**TASK**
In the data below, the answer is the run of lines from the line containing "## isolated Cu" through the line containing "isotropic ²⁹Si hyperfine", both included; print it exactly and nothing else.

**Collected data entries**
§ §

DFT results

formula & symmetry & system & functional & remark & result & observed \\
\hline
In$_3$Se$_2$S & - & nanosheet & PBE & - & calculated energy gap 1.47 eV & - \\
2H-tungsten diselenide & - & - & rVV10 & - & average volume per atom 21.3 Å³ per atom & volume 20.26 Å³/atom (diffraction) \\
orthorhombic Ho$_2$Eu$_2$C$_5$ & Pbam, #55 & - & PBE+U & - & a-axis lattice constant 6.675 Å; lattice constant b 12.81 Å; c-axis lattice parameter 3.754 Å & - \\
tetragonal Ni$_6$SiS$_2$ & I4mm, #107 & with the lattice vectors of Ni$_6$SiSe$_2$ & PBEsol & - & average nearest-neighbor distance ⟨d$_{NN}$⟩ 2.291 Å; mean distance between the S site and its first-shell neighbors 2.342 Å & - \\
CdSeO4 & Cmcm & on the lattice of MgSeO4 & CHGNet 0.3.0 (machine-learned potential) & - & wavenumber of the lowest-lying optical phonon at the Brillouin zone centre (negative if imaginary) -75.23 cm-1 & - \\
FeCoPtNi & Pmmm & -2% biaxial strain in the (001) plane & PBE & - & near-Fermi-level density of states (DOS, window half-width ≈ 0.2 eV) 0.681 states/eV per atom; average v$_F$ 3.825 10⁵ m/s; spin polarization around the Fermi energy -39.77 %; maximum site-projected spin moment 2.871 Bohr magnetons; elastic strain energy 10.76 meV per atom; average in-plane stress (tensile positive) -6.903 GPa & - \\
tetragonal Ba$_3$HfSn$_2$O$_9$ & P4/mmm, #123 & - & r2SCAN & - & average volume per atom 14.2 Å³ per atom & - \\
GaTe & - & sheet, +1.5% biaxial strain in its plane & PET-OMat-S (machine-learned potential) & - & elastic strain energy 3.491 meV per atom; mean in-plane 2D stress (positive = tensile) 0.968 N/m & - \\
LiAlO2 & P41212 & +1.6% biaxial strain in the (001) plane & PBE & - & calculated energy gap 4.37 eV & - \\
orthorhombic NaNiVO$_4$ & Cmcm, #63 & - & rev-vdW-DF2 & doubtful: it includes the strain energy of another functional's geometry & formation enthalpy -1.93 eV/atom & - \\
fluorite-type chromium dioxide & Fm-3m, #225 & - & PW91 & doubtful: it includes the strain energy of another functional's geometry & formation enthalpy -1.75 eV/atom & CrO2 (P42/mnm): formation enthalpy -598 kJ/mol (298 K) \\
tetragonal HgZn & P4/mmm, #123 & - & LDA & - & calculated energy gap 0.00 eV & - \\
orthorhombic TiGeSi$_2$O$_8$ & Immm, #71 & +2% (100) biaxial strain & LDA & - & m$_h$* (harmonic average over directions) 1.657 m₀ & - \\
rhombohedral CsAuC$_2$N$_2$ & R-3, #148 & - & PBEsol & - & formation enthalpy -0.04 eV/atom & - \\
SnSSe & - & nanosheet, with the lattice vectors of TiSSe & HSE06 & - & calculated lowest direct band-gap energy E$_{dir}$ 2.024 eV & - \\
trigonal GeSiO$_4$ & P-3m1, #164 & at 2 GPa & PBE & doubtful & average volume per atom 19.3 Å³ per atom & - \\
trigonal selenium & P3$_2$21, #154 & at 0.5 GPa & PBE+D3(BJ) & - & a-axis lattice constant 4.016 Å; c-axis lattice parameter 5.142 Å; ρ 5.477 g/cm³; average nearest-neighbor distance ⟨d$_{NN}$⟩ 2.449 Å; shortest Se–X distance (X in the first shell) 2.449 Å; longest Se–neighbour distance in the first coordination sphere 2.449 Å & Se (gray (hexagonal), P3121) at ambient pressure: a = 4.36, c = 4.95 Å; Se (gray (metallic), hexagonal, P3121) at ambient pressure: density 4.81 g/cm³ (293 K) \\
rhombohedral Sc$_5$Y$_2$N$_7$ & R-3m, #166 & - & PET-MAD-S 1.6 (machine-learned potential) & - & arithmetic mean of the Voigt and Reuss shear moduli 147.3 GPa; polycrystalline Young's modulus (Hill) 344.6 GPa; elastic constant C$_{11}$ 363.6 GPa; elastic constant C$_{12}$ 79.28 GPa; elastic constant C$_{13}$ 73.36 GPa; elastic constant C$_{33}$ 388.3 GPa & - \\
MgY2Te4 & P-6m2 & +2% biaxial strain in the (0001) plane & LDA & - & average volume per atom 39.3 Å³ per atom & - \\
WMo3Se2Te6 & P3m1 & +0.75% uniaxial strain along [0001] & rVV10 & - & average volume per atom 25.4 Å³ per atom & - \\
rhombohedral InBAsSb & R3m, #160 & - & PBE & - & formation enthalpy 0.16 eV/atom & - \\
hexagonal GaSc$_5$N$_6$ & P-6m2, #187 & - & LDA & - & electron band mass 0.52 m₀ & - \\
orthorhombic WMnO3F2 & No. 63 & - & r2SCAN & - & net spin moment 0.00 μ_B/atom & - \\
tetragonal Ge1 Mg2 S4 Zn1 & P4mm & +3% shear strain between [100] and [001] & LDA & doubtful: the cells may differ in a second way, such as a distortion that only some of them made, so their differences needn't come from the stated change & near-Fermi-level density of states (DOS, window half-width ≈ 0.2 eV) 0.049 states/eV per atom; elastic strain energy 2.121 meV per atom & - \\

## isolated Cu adatom on 2 ML of pseudomorphic Re on Ru(0001)
DFT-PBEsol results
remark: not checked against measurements; the added element's arrangement is assumed
hopping diffusion barrier in the easiest direction: 0.156 eV

## gas-phase dissociative ionization e⁻ + Cu(NEt2) → Cu⁺ + NEt2 + 2 e⁻
PBE0-D3(BJ)//ωB97X-D3(BJ) results
remark: not checked against measurements
thermochemical threshold energy at 0 K: 9.79 eV

## diamond cubic Si in Fd-3m, In on Si's site next to Zn on Si's site, charge 0, spin 1/2, about Cs symmetry, nucleus: Si with 3 Si at 2.33 to 2.37 Å and 1 Zn at 2.38 Å, with the most spin, mean of 2 alike
DFT-HSE06 results
remark: the cell is far too small for this state; the isotropic part lacks core polarization
isotropic ²⁹Si hyperfine coupling a: -35.2 MHz
axial ²⁹Si hyperfine coupling b (A∥ = a + 2b): -16.4 MHz

## Si DB with Si_2O backbonding near the HfO2/Si(001) interface, 0.6 Å into the Si from interface 2, the lower (001) face of Si against HfO2, total charge 0, reaction: Si-H → bare Si + H in a nearby bond
RPBE results
remark: one path at one site in one model; the same calculation in HSE06 missed its lab check
forward barrier: 2.43 eV
reverse barrier: 0.41 eV
reaction energy (final less initial state): 2.02 eV

## CdI2-type hafnium disulfide, Zn substituting for Hf (Zn_Hf)
r2SCAN+rVV10 results
Bader charge of the Zn atom (defect charge 0): 0.95 e
Bader charge of the Zn atom (defect charge -2): 1.04 e

## the gas-phase dissociation BMe(OH)2 → B(OH)2 + CH3
r2SCAN-D4//ωB97X-D3(BJ) results
remark: not checked against measurements
bond dissociation energy at 0 K: 4.15 eV

## Si(111)–SiO2 interface, O vacancy (charge 0; 5.1 Å into the amorphous SiO2 from the interface; nearest its centre are Si at 1.3 Å, Si at 1.4 Å and O at 2.3 Å) in a stack
PBEsol on HSE06 geometries results
remark: atoms' shifts narrowly missed their lab check; one small model of the interface
initial-state Si 2p binding-energy shift caused by the defect (one atom 1.3 Å from the defect's centre): -0.09 eV
initial-state Si 2p binding-energy shift caused by the defect (one atom 1.4 Å from the defect's centre): -0.14 eV
initial-state O 1s binding-energy shift caused by the defect (one atom 2.3 Å from the defect's centre): 0.07 eV
initial-state O 1s binding-energy shift caused by the defect (one atom 2.4 Å from the defect's centre, the lower in value of 2 sorts there): 0.02 eV
initial-state O 1s binding-energy shift caused by the defect (one atom 2.4 Å from the defect's centre, the higher in value of 2 sorts there): 0.11 eV
initial-state O 1s binding-energy shift caused by the defect (one atom 2.5 Å from the defect's centre, the lower in value of 2 sorts there): -0.05 eV

## Zr2Al2O7 in the amorphous state, reaction Al-O + H2O → Al-OH + H-O of one molecule with one Al-O bond, attack on Al with 5 O ligands, at one bond of length 1.81 Å selected for a low TS, leaving O attached to 1 Al and 2 Zr at 101° and 125° relative to the bond
r2SCAN on r2SCAN+rVV10 geometries results
remark: the same calculation in r2SCAN+rVV10 missed its lab check on reaction energies; a learned potential made the glass; other bonds change too; the search is unsure in glasses with a metal; the attacked bond doesn't fully break
reaction energy (from the free gas and the empty glass, negative if favourable): 0.09 eV

## Pd_5 on clean α-Al2O3(0001), energetically best arrangement flat on the substrate
r2SCAN+rVV10 results
remark: the flat form isn't level
shortest Pd-Pd distance within the cluster: 2.51 Å
shortest distance to a surface O atom: 2.17 Å
net Bader charge on the cluster: -0.29 e
net Hirshfeld spin moment on the cluster: 1.8 μB
adhesion energy against the free cluster frozen in this shape (positive if bound): 5.29 eV

## gaseous P(vinyl)2⁻, singlet, anion of: divinylphosphorus
ωB97X-D3(BJ) results
P-C distance (center to ligand): 1.792 Å
C-P-C angle: 99 degrees

## In-Ga-Zn oxide (amorphous, 2:1:3 metal atomic ratio), O atom (bonded to 3 In and 1 Ga; 3.94 Å from the defect) at an O vacancy holding one H (charge -1; as H on metal; the missing O was bonded to 2 In and 1 Zn; nearest metals Zn at 1.8 Å, In at 2.1 Å, In at 2.3 Å, In at 3.3 Å and In at 3.4 Å)
DFT-r2SCAN results
remark: not checked against measurements; a learned potential made the glass; metals trap two of the electrons, and in HSE06 such forms are almost never as stable as charge +1; includes a lasting rearrangement of the glass; without the cell's charged background, about 0.2 eV higher per unit of positive charge; with the core hole its sign may differ
initial-state O 1s binding-energy shift (relative to its element's mean in the defect-free film): -0.17 eV
initial-state O 1s binding-energy shift (relative to the same atom without the defect): 0.05 eV

## iridium in Fm-3m, #225, N interstitial (N_i), lowest-energy site, N coordinated by 4 Ir, relative to gas-phase N2
r2SCAN+rVV10 on rescaled r2SCAN geometries results
remark: the same calculation in r2SCAN missed its lab check on heats of solution
solution energy (without zero-point energy): 2.90 eV
solution energy (with zero-point energy from r2SCAN): 2.96 eV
Simulation summary

Within DFT (PBE), a (101̄0)-oriented surface of rhombohedral magnesium germanium nitride (MgGeN₂) (space group R3̄m, #166) (film 5.1 angstroms in thickness) (remark: doubtful: it includes the strain energy of another functional's geometry) is found to have a γ_surf of 1.59 J m-2.

A (010)-oriented surface of orthorhombic ScGaAlN₃ (space group Imm2, #44) (film 4.3 angstroms in thickness) was studied in MACE-MPA-0 (machine-learned potential), where its γ_surf equals 0.89 J m-2.

A (100)-oriented surface of monoclinic RuNiGeSi (space group P2₁, #4) (film 4.7 angstroms in thickness) was studied in r2SCAN meta-GGA, where its γ_surf equals 1.57 J m-2.

A (100)-oriented surface of tetragonal yttrium tetraboride (YB₄) (space group P4/mbm, #127) (film 7.0 angstroms in thickness) was studied in PET-OMat-S (machine-learned potential), where its γ_surf equals 2.21 J m-2.

A (100)-oriented surface of orthorhombic strontium zirconate (space group Pnma, #62) (film 11.8 angstroms in thickness) was studied in DFT (PBE), where its γ_surf equals 1.08 J m-2.

A (010)-oriented surface of monoclinic Cu₃In₂AlO₆ (space group C2/m, #12) (film 9.6 angstroms in thickness) was studied in DFT-LDA (remark: doubtful: it includes the strain energy of another functional's geometry), where its γ_surf equals 1.24 J m-2.

The (010) surface of orthorhombic NiGe (space group Pnma) (3.4 Å film) was studied in SevenNet-l3i5 (machine-learned potential), where its γ_surf equals 0.76 J m-2.

Experimentally, Au (fcc, Fm-3m) has a mean surface energy of 1.4 J/m² (solid surface tension). Within DFT (PBE), the (111) surface of Au (space group Fm-3m) (12.0 Å film) is found to have a γ_surf of 0.75 J m-2.

Within PET-OMat-S (machine-learned potential), a (100)-oriented surface of orthorhombic In₂Al₃P₅ (space group Imm2, #44) (film 6.0 angstroms in thickness) is found to have a γ_surf of 0.79 J m-2.

Within DFT (PBEsol), a (112̄0)-oriented surface of hexagonal W₂MoN₃ (space group P6̄m2, #187) (film 7.1 angstroms in thickness) is found to have a γ_surf of 2.20 J m-2.

In the lab, Ag (Fm-3m) shows a mean surface energy of 1.14 J/m². A (0001)-oriented surface of hcp silver (film 9.5 angstroms in thickness) was studied in EAM (force field), where its γ_surf equals 0.62 J m-2.

The (010) surface of InSn (space group C2/m) (9.9 Å film) was studied in SevenNet-l3i5 (machine-learned potential), where its γ_surf equals 0.23 J m-2.

A (100)-oriented surface of orthorhombic ZrTiSi₂ (space group Pmn2₁, #31) (film 3.7 angstroms in thickness) was studied in DFT (PBE) (remark: doubtful: it includes the strain energy of another functional's geometry), where its γ_surf equals 1.96 J m-2.

The (110) surface of ZrPtSn (space group F-43m) (11.3 Å film) was studied in SevenNet-l3i5+D3(BJ) (machine-learned potential), where its γ_surf equals 1.71 J m-2.

A (001)-oriented surface of epsilon-iron monosilicide (film 6.6 angstroms in thickness) was studied in DFT (PBEsol), where its γ_surf equals 2.53 J m-2.

A (100)-oriented surface of alpha-rubidium tetrafluoroaluminate (space group P4/mbm, #127) (film 10.4 angstroms in thickness) was studied in PET-MAD-S 1.6 (machine-learned potential), where its γ_surf equals 0.52 J m-2.

The (110) surface of Cs2LiCl3 (space group Cmcm) (4.2 Å film) was studied in PET-OMAD-S (machine-learned potential), where its γ_surf equals 0.15 J m-2.

Measurements on SiO2 (amorphous) find a mean surface energy of 0.26 J/m² (296 K, total surface energy (enthalpy), heat of solution). Within DFT-LDA, a (110)-oriented surface of orthorhombic tridymite (silica) (space group C222₁, #20) (film 4.4 angstroms in thickness) is found to have a γ_surf of 0.73 J m-2.

Within PET-MAD-S 1.6+D3(BJ) (machine-learned potential), a (110)-oriented surface of zinc-blende cadmium sulfide (film 16.8 angstroms in thickness) is found to have a γ_surf of 0.58 J m-2.

Within SevenNet-l3i5 (machine-learned potential), a (112̄0)-oriented surface of trigonal MgZnO₂ (space group P3m1, #156) (film 6.5 angstroms in thickness) is found to have a γ_surf of 1.09 J m-2.

A (110)-oriented surface of orthorhombic CuZnO₂ (space group Pmma, #51) (film 7.9 angstroms in thickness) was studied in PBEsol+D3(BJ) (remark: doubtful: it includes the strain energy of another functional's geometry), where its γ_surf equals 1.09 J m-2.

A (010)-oriented surface of monoclinic Sc₂AlInN₄ (space group Cm, #8) (film 4.7 angstroms in thickness) was studied in r2SCAN+D3(BJ)-ATM (remark: doubtful: it includes the strain energy of another functional's geometry), where its γ_surf equals 2.63 J m-2.

A (100)-oriented surface of orthorhombic WMoSi₄ (space group Cmmm, #65) (film 6.7 angstroms in thickness) was studied in DFT-LDA, where its γ_surf equals 2.56 J m-2.

A (100)-oriented surface of orthorhombic sodium tantalate (NaTaO₃) (space group Cmcm, #63) (film 10.8 angstroms in thickness) was studied in DFT (PBEsol) (remark: doubtful: it includes the strain energy of another functional's geometry), where its γ_surf equals 0.34 J m-2.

According to DFT-PBEsol, InAl2GaPAs3 (Pm) has a m<sub>e</sub>* of 0.09 m₀.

Calculated properties

N2H8AtCl (No. 216)
functional: DFT-PBEsol
theoretical band-gap energy: 3.50 eV

Ti2Cd (No. 194)
functional: DFT-HSE06
theoretical band-gap energy: 0.00 eV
formula  symmetry  case  method  electronic density of states near the Fermi level (within about 0.4 eV) [states/eV per atom]
2Ha-TaSe2  -  O(Se), 1 out of 16  rVV10  0.650
Zr4NiCu  I422  -  PBEsol  1.146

Computed values

orthorhombic SnAuYb (Imm2)
functional: DFT (r2SCAN)
elastic constant (C44): 37.3 GPa
elastic constant (C55): 37.7 GPa
elastic constant (C66): 37.6 GPa

orthorhombic bromine (Br) (Cmce)
functional: r2SCAN+rVV10
field gradient Vzz (Br): 95.2 ×10²¹ V/m²
field gradient's asymmetry (Br): 0.22
quadrupole coupling size (Br): 711 MHz
highest NQR line (Br): 358 MHz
Computed values

| Formula | Symmetry | System | Method | Remark | Result |
|---|---|---|---|---|---|
| Hf2Si2O5N2 in non-crystalline form | - | reaction Si-N + NH3 → Si-NH2 + H-N of one molecule with one Si-N bond, at one 1.69 Å bond picked as typical, with the attacked Si bonded to 2 O and 2 N, and the leaving N to 3 Si at angles of 120° and 151° to the bond, before the molecule comes | r2SCAN+rVV10 | a learned potential made the glass | attacked-Si Bader charge 3.16 e; Bader charge on the leaving N atom -2.32 e |
| am-InGaZnO4 | - | Ga atom (bonded to 4 O; 2.69 Å from the defect) at interstitial H (charge -1; as H on metal; nearest metals Ga at 1.8 Å, In at 1.9 Å, Ga at 2.7 Å, Zn at 3.0 Å and In at 3.1 Å) | r2SCAN | such values missed their lab check; a learned potential made the glass; usually not the lowest form at this charge; the sign means little, as η is near 1 | gallium-71 quadrupolar coupling C_Q 19.0 MHz; EFG asymmetry parameter η 0.91 |
| unmodified ZrO2(-111) in the monoclinic phase | - | ordered monolayer of the thiol C6H6S (R-SH → RS* + H*, R = phenyl, H* on a surface anion) | BEEF-vdW on rev-vdW-DF2 geometries | this kind of calculation missed its lab check; at one density or more, protons moved, so the layer isn't quite the equation's product | surface density that minimises the energy per molecule, of the two values 2.25 and 4.51 2.25 molecules/nm² |
| amorphous oxide with a metal composition of In:Ga:Zn = 2:1:1 | - | Zn atom (neighbours O at 1.92, 1.93 and 1.96 Å; H at 1.64 Å; nearest metal Ga at 2.99 Å; 1.64 Å from the defect) at interstitial H (charge -1; as H on metal; nearest metals Zn at 1.6 Å, In at 1.8 Å, In at 3.2 Å, In at 3.4 Å and Ga at 3.5 Å) | HSE06 on r2SCAN geometries | such values missed their lab check; a learned potential made the glass; usually not the lowest form at this charge; includes a lasting rearrangement of the glass | zinc-67 quadrupolar coupling C_Q 11.4 MHz; EFG asymmetry parameter η 0.81 |
| surface step CCHCHCCCHO* + O* → CCHCHCCCO* + OH* on the (211) face of rhodium | - | - | RPBE//rev-vdW-DF2 | not checked against measurements | ΔE of reaction with adsorbates at infinite separation 0.01 eV |
| ZrMoGe | Pnma | r2SCAN structure, axes b < a < c | HSE06 | - | ρλ along the a axis at constant λ 20.3 ×10⁻¹⁶ Ω m²; b-axis ρ₀λ figure of merit in the constant-mean-free-path approximation 35.0 ×10⁻¹⁶ Ω m²; resistivity–mean free path product for transport along c, constant-λ approximation 23.4 ×10⁻¹⁶ Ω m²; resistivity times electron mean free path (same λ for all states, from the directional mean of the conductivity) 24.9 ×10⁻¹⁶ Ω m² |
| wurtzite CoO(0001) with 5.7 bridging OH per nm² (a model of cobalt's native oxide) | - | reaction [C5H7O2]* + HfCl4 → Cl* + [C5H7O2]HfCl3* at a full inhibitor layer of acetylacetone (enol) (bound by Hacac + OH* → C5H7O2* + H2O; 2.8 per nm²), 1.40 nm² cell | optB88-vdW//r2SCAN+rVV10 | not checked against measurements; other bonds change too; this method nearly closes the oxide's gap | ΔE, separated reactants → adsorbed products -2.59 eV |
| amorphous Si3N4 surface with 4.3 NH2 and 4.3 NH groups per nm² | - | N atom (bonded to 3 H, and to Si of the surface; donating an H bond to N) of intact adsorbed NH3, coverage 0.86 per nm² | PBEsol ΔSCF on r2SCAN+rVV10 geometries | not checked against measurements; one small patch, and a learned potential made the glass; the surface is metastable, as it has a lower form | N 1s binding energy shift relative to N bonded to 3 H in gas-phase NH3 -1.00 eV |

Calculated properties

TaTe$_{2}$H (R3m, rhombohedral) was studied in MS-PBEl, where its CBM effective mass equals 0.42 m_0. Within DFT-r2SCAN, ordered CdIn$_{0.5}$Al$_{1.5}$O$_{4}$ (R$\bar{3}$m, rhombohedral) is found to have a CBM effective mass of 0.29 m_0. La$_{3}$O$_{4}$Br (P4/mmm, tetragonal) was studied in SG4, where its CBM effective mass equals 0.49 m_0. Within DFT-PBEsol, NaLiMg2I6 (Cm) is found to have a CBM effective mass of 0.29 m_0. Sn6SiS8 (F-43m) was studied in DFT (LDA), where its CBM effective mass equals 0.38 m_0. Within HSE06+D3(BJ), LiYTe$_{2}$ (R3m, rhombohedral) (remark: doubtful) is found to have a CBM effective mass of 2.42 m_0. Within r2SCAN+SOC, Cd$_{5}$ZnSe$_{2}$Te$_{4}$ (P3m1, trigonal) is found to have a CBM effective mass of 0.09 m_0. KAg$_{3}$TiSe$_{4}$ (P$\bar{4}$3m, cubic) was studied in r2SCAN+D3(BJ)-ATM (remark: doubtful), where its CBM effective mass equals 0.68 m_0. Within TASK, CaMg2BiAs (P3m1) is found to have a CBM effective mass of 0.43 m_0. Hf$_{2}$TeSe$_{4}$S$_{2}$ (C2, monoclinic) was studied in r2SCAN+rVV10 (remark: doubtful), where its CBM effective mass equals 1.08 m_0. Within DFT-r2SCAN, GaTaO$_{4}$ (gallium tantalate) (F$\bar{4}$3m, cubic) is found to have a CBM effective mass of 0.74 m_0. Within DFT (LDA), ordered Ga$_{0.8}$Al$_{0.2}$Sb (I$\bar{4}$, tetragonal) is found to have a CBM effective mass of 0.02 m_0. HgBeZnTe$_{3}$ (P3m1, trigonal) was studied in HSE12s, where its CBM effective mass equals 0.11 m_0. Within DFT-PBEsol, Tl$_{3}$In$_{2}$I$_{5}$ (C2/m, monoclinic) (remark: doubtful) is found to have a CBM effective mass of 0.26 m_0. Within EV93, KSnF$_{3}$ (potassium trifluorostannate(II)) (P2$_{1}$/m, monoclinic) is found to have a CBM effective mass of 0.87 m_0. Within DFT-PBEsol, MgY$_{2}$HfO$_{6}$ (R$\bar{3}$, rhombohedral) is found to have a CBM effective mass of 0.61 m_0. ordered BaW$_{0.5}$Mo$_{0.5}$O$_{4}$ (I$\bar{4}$, tetragonal) was studied in vdW-DF-cx+U (remark: doubtful), where its CBM effective mass equals 1.93 m_0. ordered PTeSe$_{0.5}$S$_{0.5}$ (P$\bar{1}$, triclinic) was studied in rev-vdW-DF2, where its CBM effective mass equals 0.41 m_0. Within DFT-PBEsol, Hg$_{2}$SiSe$_{2}$S$_{2}$ (P1, triclinic) is found to have a CBM effective mass of 0.15 m_0. Mg2Cd2ZnSe5 (I-4m2) was studied in DFT (LDA), where its CBM effective mass equals 0.10 m_0. CaB2ZrO6 (R-3c) was studied in DFT-r2SCAN, where its CBM effective mass equals 2.09 m_0. ordered NaInSi$_{0.5}$Ge$_{1.5}$O$_{6}$ (P1, triclinic) was studied in DFT-PBEsol, where its CBM effective mass equals 0.34 m_0. PbAl$_{2}$S$_{4}$ (I422, tetragonal) was studied in optB88-vdW, where its CBM effective mass equals 0.31 m_0. Within mBEEF, Fr$_{5}$HF$_{4}$ (I4/m, tetragonal) is found to have a CBM effective mass of 0.63 m_0.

Simulation summary

[r2SCAN+rVV10] Hg₂CdTe₂S (Cmc2₁): net magnetization = 0.00 Bohr magnetons per atom
[r2SCAN] Ta₂VRe₃ (P6₃/mmc): ΔEf = -0.24 eV/atom
[r2SCAN] Ge2Nb2O7 (P21): ΔEf = -2.21 eV/atom
[RPBE] YTh₂GeSi₄ (001) (Fdd2) (remark: on the first side of (001), next to Si, Th and Y): RPBE activation energy for N₂ dissociation from the gas phase = 1.32 eV, RPBE dissociative adsorption energy of N₂ (adjacent fragments) = -1.36 eV
[r2SCAN+rVV10] Sr3ZrO5 (P4/mbm): atomic volume = 15.8 Å³/atom
[r2SCAN] Y₂Mn₂B₇C (Pmc2₁): maximum local moment m_max = 2.56 μ_B, magnetization = 0.00 T, spin polarization ratio at the Fermi energy (absolute value) = 0.00 %, energy gain of the FM state over the most stable alternative spin configuration = -7 meV per magnetic atom
[r2SCAN+U] SrCa2N2 (Ibca): bulk modulus = 65 GPa
[r2SCAN] CeBiMg2Mo6O24 (P21): volumetric mass density = 3.63 g cm⁻³, energy above the convex hull of competing phases = 39 meV atom⁻¹, atomization energy per atom = 5.54 eV/atom
[r2SCAN] TaNi₄Zn (F4̄3m): atomic volume = 12.0 Å³/atom
[r2SCAN] Co3Ru3In2Al4 (P4/mmm): net magnetization = 0.00 Bohr magnetons per atom
[r2SCAN] Hf₃GeO₈ (P4̄3m), spin polarisation off: calculated smallest direct band-gap energy Eg,dir = 4.92 eV
[HSE06] KLiCuPO₄ (P2₁): calculated bandgap = 4.51 eV
[r2SCAN+U] SrV₁₁As₈O₃₅ (P4) (remark: the magnetic order is undecided): maximum local moment m_max = 0.71 μ_B, magnetization = 0.05 T, energy gain of the FM state over the most stable alternative spin configuration = -8 meV per magnetic atom
[r2SCAN] Hf₁₀C₆As₅ (0001) (P6₃/mmc): work function φ = 5.15 eV
[r2SCAN] TlAgMgHgS₄ (I4̄): ΔEf = -0.57 eV/atom
[r2SCAN] NASICON-type Na₄Hf₂Si₃O₁₂: volumetric mass density = 4.52 g cm⁻³, energy above the convex hull of competing phases = 0 meV atom⁻¹, atomization energy per atom = 6.11 eV/atom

§ §

**EXERCISE OUTPUT**
## isolated Cu adatom on 2 ML of pseudomorphic Re on Ru(0001)
DFT-PBEsol results
remark: not checked against measurements; the added element's arrangement is assumed
hopping diffusion barrier in the easiest direction: 0.156 eV

## gas-phase dissociative ionization e⁻ + Cu(NEt2) → Cu⁺ + NEt2 + 2 e⁻
PBE0-D3(BJ)//ωB97X-D3(BJ) results
remark: not checked against measurements
thermochemical threshold energy at 0 K: 9.79 eV

## diamond cubic Si in Fd-3m, In on Si's site next to Zn on Si's site, charge 0, spin 1/2, about Cs symmetry, nucleus: Si with 3 Si at 2.33 to 2.37 Å and 1 Zn at 2.38 Å, with the most spin, mean of 2 alike
DFT-HSE06 results
remark: the cell is far too small for this state; the isotropic part lacks core polarization
isotropic ²⁹Si hyperfine coupling a: -35.2 MHz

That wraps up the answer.